A work on display in the Beijing Tokyo Art
Project gallery. Photograph: Jonathan Watts
Jonathan Watts reports from the opening day of the Dashanzi International Art Festival.

I hit the wrong tone in my first post yesterday. It was more like a piece of newspaper reporting, with the emphasis on the outlandish. The real motivation for this blog about the Dashanzi contemporary arts festival was to offer a personal take on a place that has inspired me more than anywhere else in China, and at the opening of the festival today, I was reminded why. In a single word: openness.

Almost anything seems possible here because it is a meeting place of so many different ideas, cultures and styles. Starting with the setting - a weapons factory-turned- art hothouse - there is a gloriously chaotic mix in Dashanzi that I have never felt anywhere else. You can see it in the work on display - ranging from the pathos of Wu Jialin's incredible black and white photographs of Christians in the countryside, through the ingenious play on visual and historical perspective in Wang Pang's oil paintings of the big communist figures of history, to the absolute junk that some galleries are trying to sell off for thousands of dollars.

You can see it, too, in the interaction of famous artists and curators with the public, and in the international flavour of the festival, with its Brazillan drummers, Korean films and Chinese Dragon dancers in khaki camouflage rather than the traditional red and yellow. This is also one of the few places in China where anti-Japanese xenophobia is largely absent: one of the most highly praised exhibitions was the work by Nara Yoshimoto and Miran Fukuda in the Beijing Tokyo Art Project gallery.

Commercialism, bureaucracy and censorship were more evident in the mix this year and they may yet stifle the energy of this place (more on this later in the week).
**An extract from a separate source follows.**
First-principles data

Calculations on the (010) surface of BaLa4Au4 (Immm) with r2SCAN yield an E<sub>surf</sub> of 0.5 J/m². Calculations on Gd<sub>2</sub>Al<sub>2</sub>Si<sub>3</sub>O<sub>12</sub> (I4<sub>1</sub>/acd) with r2SCAN yield a heat of formation of -3.3 eV atom⁻¹. Calculations on the (001) surface of FePd2Au2 (I4/mmm) (slab: large) with r2SCAN yield a ΔE_H* (r2SCAN) of 0.05 eV, a ΔE_O* (r2SCAN) of 2.79 eV and a r²SCAN adsorption energy difference ΔE_H* − ΔE_O* of -2.74 eV. With r2SCAN, we obtain for Cu<sub>2</sub>Zn<sub>2</sub>VW<sub>3</sub>O<sub>16</sub> (P2) a maximum local magnetic moment of 0.87 μ_B, a saturation magnetization of 0.14 T, a spin polarization ratio at the Fermi energy (absolute value) of 100 % and a min(E<sub>non</sub>-FM) − E<sub>FM</sub> of 9.6 meV per magnetic atom. With r2SCAN, we obtain for Hf<sub>3</sub>ReOsHg<sub>2</sub> (Cmcm) a cell volume per atom of 19 Å³ per atom. With HSE06, we obtain for SiSeS (P2<sub>1</sub>/c) a calculated VBM–CBM gap of 3.7 eV. With fully quasi-harmonic phonons in HSE06 (with r²SCAN's k-mesh correction), we obtain for calcite-type InBO<sub>3</sub> a full-QHA orientation-averaged linear expansion coefficient α<sub>L</sub> at 300 K with the HSE06 hybrid functional of 5.2 ppm/K. With r2SCAN, we obtain for a neutral Nb vacancy in Nb49Ge23 (Pm) (Nb-rich) a formation enthalpy of -0.2 eV. Calculations on TaMo7Ge4Si12 (P4/mmm) with r2SCAN yield a cell volume per atom of 14 Å³ per atom. With PBEsol, we obtain for ScCo<sub>2</sub>As (Fm-3m) (compare: mixture) a GGA-PBEsol atomic volume of 12.75 Å³ per atom, a PBEsol formation energy of -0.452 eV atom⁻¹ and a largest magnetic moment on any atom in GGA-PBEsol of 1.05 μ_B. Calculations on Li<sub>3</sub>Mg<sub>2</sub>NbO<sub>6</sub> (Fddd) with G0W0 with spin-orbit coupling yield a calculated VBM–CBM gap of 6.2 eV. Calculations on MgV<sub>2</sub>F<sub>12</sub> (R-3) with r²SCAN+U+rVV10 yield a calculated density of 3.27 g cm⁻³ and an E<sub>compound</sub> − E<sub>competing</sub> phases of -22 meV atom⁻¹. Calculations on sulvanite-type Cu<sub>3</sub>VTe<sub>4</sub> with an optimally tuned hybrid with spin-orbit coupling yield a calculated VBM–CBM gap of 1.1 eV. Calculations on BiVO<sub>4</sub> (P3<sub>2</sub>12) with r2SCAN yield a magnetic moment of 0.0 μB/atom. With LDA, we obtain for the (110) surface plane of ScTiPd<sub>2</sub>Sn<sub>2</sub> (P-4m2) an E<sub>surf</sub> of 1.6 J/m². Calculations on SrPtSi (P2<sub>1</sub>3) with r²SCAN+rVV10 yield an incompressibility of 90 GPa. Calculations on the (0001) surface plane of CsNb<sub>3</sub>O<sub>6</sub> (R-3) with r2SCAN yield an E<sub>surf</sub> of 0.3 J/m². Calculations on the (001) surface plane of Th<sub>2</sub>GeSe (I4<sub>1</sub>/amd) with r²SCAN+rVV10 yield an E<sub>surf</sub> of 1.0 J/m². Calculations on MoBTe<sub>3</sub> (P-3m1) with r²SCAN+D4 yield a calculated density of 6.79 g cm⁻³ and an E<sub>compound</sub> − E<sub>competing</sub> phases of 107 meV atom⁻¹. With r²SCAN+rVV10, we obtain for Sr<sub>2</sub>TaN<sub>3</sub> (C2/c) a magnetic moment of 0.0 μB/atom. Calculations on In<sub>6</sub>Ga<sub>6</sub>O<sub>15</sub>(AsO<sub>4</sub>)<sub>2</sub> (P321) with r²SCAN+rVV10 yield a cell volume per atom of 12 Å³ per atom. With r2SCAN, we obtain for Ti<sub>4</sub>Nb<sub>4</sub>Re<sub>4</sub>Hg<sub>3</sub> (I4/mmm) a maximum local magnetic moment of 0.98 μ_B, a saturation magnetization of 0.00 T, a spin polarization ratio at the Fermi energy (absolute value) of 0.00 % and a min(E<sub>non</sub>-FM) − E<sub>FM</sub> of -6 meV per magnetic atom. With r2SCAN, we obtain for CsTlSr2TiNb2O10 (Cc) a calculated density of 5.90 g cm⁻³, an E<sub>compound</sub> − E<sub>competing</sub> phases of 0 meV atom⁻¹ and a cohesive energy of 6.00 eV atom⁻¹. With HSE06, we obtain for KThCuPo3 (Cmcm) a calculated direct band gap of 1.46 eV and a calculated E<sub>g</sub>^SOC of 0.76 eV.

And of course, this avant-garde art district is anything but the norm in China; among the tens of thousands who attended today at least half were foreign, while the rest were an affluent and well-educated elite.

Yet, Dashanzi's embrace of chaos, possibility and change is entirely typical of the country as a whole. In more than two years in the country, it is one of the best reasons I have found to be hopeful about the future of China. I'll cast a more critical eye on the district in the week ahead, but today, at least, I left the festival with this belief intact.